The Mythic framework remains one of the key tools in a penetration tester’s arsenal. Its modular architecture, containerized deployment, and user-friendly web interface make it a practical choice for Red Team operations. In our previous posts, we have already discussed the intricacies of this framework, from deployment to OPSEC nuances.

Historically, Mythic agents have most often communicated over HTTP(S) channels. This is universal but predictable: modern security tools, from TLS inspection to behavioral analysis, are good at detecting suspicious web traffic. In particular, our colleagues recently published a detailed analysis of Mythic’s network signatures with specific patterns and artifacts in the traffic; essentially, this is a ready-made reference guide for SOC analysts.

But what if we switch to a different transport? TCP support provides room for maneuver. Instead of HTTP headers and typical TLS handshakes, we get L4 sessions with customizable framing.

However, it is important to remember that this is not “invisibility,” but rather a different detection surface. Web patterns disappear, but signs remain on egress controls and based on L4 behavior. Plus, there is an opportunity to fine-tune the exchange protocol, maintain stable sessions for tunneling, and reduce latency when executing commands.
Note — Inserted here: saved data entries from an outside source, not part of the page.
Relaxed point defects in Ga12As2SbP9 (Cm)

Each is one defect in a periodic cell, named by the atoms that it adds and removes. Nearby atoms may have rearranged, and its site needn't be the most stable one. Unless it was free, the lattice is the bulk crystal's, which may come from another functional.

One Sb vacancy (As6Ga36P27Sb2, charge -2, atomic moments summing to 0.6 μB), loosely relaxed in r2SCAN+rVV10:
71
Lattice="0 11.6763 0 10.1173 5.8381 -0.0027 0.0034 0 -12.8572" pbc="T T T"
Ga 5.609 5.839 -12.849
Ga 5.639 9.756 -12.823
Ga 5.636 13.615 -12.813
Ga 9.279 11.67 -12.41
As 2.274 3.929 -10.489
As 2.239 7.705 -10.483
As 2.165 11.661 -10.494
P 5.594 5.825 -10.449
Sb 8.891 8.04 -10.421
P 5.586 9.77 -10.434
P 5.558 13.579 -10.423
Sb 8.918 15.276 -10.42
Ga 0.654 5.765 -9.928
Ga 4.419 11.667 -9.665
Ga 1.19 1.983 -9.569
Ga 4.53 3.88 -9.629
Ga 4.529 7.766 -9.634
Ga 7.772 10.379 -9.555
Ga 7.744 12.971 -9.574
Ga 7.746 5.811 -9.55
Ga 1.198 9.661 -9.544
P 1.076 5.84 -7.341
P 4.488 11.682 -7.251
P 1.145 1.956 -7.195
P 4.498 3.894 -7.237
P 7.851 5.839 -7.183
P 4.499 7.785 -7.238
P 1.154 9.727 -7.18
P 7.836 9.786 -7.198
P 7.848 13.582 -7.207
Ga 2.231 3.949 -6.457
Ga 2.236 7.73 -6.452
Ga 8.987 7.821 -6.467
Ga 8.991 15.539 -6.457
Ga 5.601 5.838 -6.427
Ga 5.605 9.745 -6.418
Ga 2.269 11.686 -6.414
Ga 9.023 11.684 -6.374
Ga 5.618 13.618 -6.422
P 2.276 3.898 -4.055
P 2.28 7.769 -4.052
P 9.001 7.795 -4.076
P 9.007 15.539 -4.069
P 5.612 5.836 -4.046
P 5.62 9.737 -4.031
P 2.271 11.676 -4.039
P 9.043 11.671 -4.032
P 5.623 13.609 -4.033
Ga 1.139 1.954 -3.28
Ga 7.88 5.828 -3.331
Ga 1.146 9.717 -3.28
Ga 7.883 9.754 -3.257
Ga 4.519 3.881 -3.219
Ga 1.165 5.834 -3.217
Ga 4.519 7.789 -3.216
Ga 4.509 11.675 -3.203
Ga 7.881 13.583 -3.248
P 1.175 1.971 -0.907
As 7.892 5.838 -0.886
P 1.227 5.856 -0.867
P 1.189 9.735 -0.908
P 4.549 3.879 -0.828
P 4.556 7.808 -0.824
As 7.935 9.86 -0.81
P 4.508 11.686 -0.814
As 7.944 13.502 -0.801
Ga 2.309 3.898 -0.084
Ga 2.312 7.803 -0.083
Ga 9.058 7.833 -0.148
Ga 2.251 11.693 -0.103
Ga 9.075 15.526 -0.148

One Ga vacancy (As6Ga35P27Sb3, charge -3), relaxed in r2SCAN+rVV10:
71
Lattice="0 11.6763 0 10.1173 5.8381 -0.0027 0.0034 0 -12.8572" pbc="T T T"
Sb 8.97 11.654 -10.879
As 2.273 3.927 -10.479
As 2.281 7.763 -10.479
Sb 8.943 7.812 -10.473
As 2.301 11.692 -10.477
P 5.62 13.617 -10.451
Sb 8.973 15.538 -10.479
P 5.561 5.823 -10.447
P 5.597 9.716 -10.447
Ga 4.56 11.675 -9.656
Ga 1.217 1.966 -9.552
Ga 4.523 3.859 -9.642
Ga 1.068 5.847 -9.565
Ga 4.528 7.785 -9.636
Ga 7.696 5.826 -9.518
Ga 1.241 9.728 -9.548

Our Red Team continues to contribute to the development of convenient penetration testing tools: the implementation of native TCP transport for the Xenon agent has already been added to the main branch of the project. Now, penetration testers have an additional communication channel with flexible connection settings and support for typical Mythic functions – task management, file transfer, port forwarding via the new transport.
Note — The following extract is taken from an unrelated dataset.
Relaxed point defects in AsV3Ag4Hg4O16 (Pm)

Each is one defect in a periodic cell, named by the atoms that it adds and removes. Nearby atoms may have rearranged, and its site needn't be the most stable one. Unless it was free, the lattice is the bulk crystal's, which may come from another functional.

Important: In the case of Xenon, TCP is primarily used as a P2P/Link transport within the network; external egress in most scenarios is still provided by the agent via HTTP/WS.

What should defenders do?

For the Blue Team, Mythic’s transition to TCP transport is a signal to update the methodology.

We recommend:

— reviewing network traffic monitoring rules,

— adding correlations between network connections and process activity,

— checking the application of egress policies in segments without web proxies,

— expanding hunting for L4 behavior.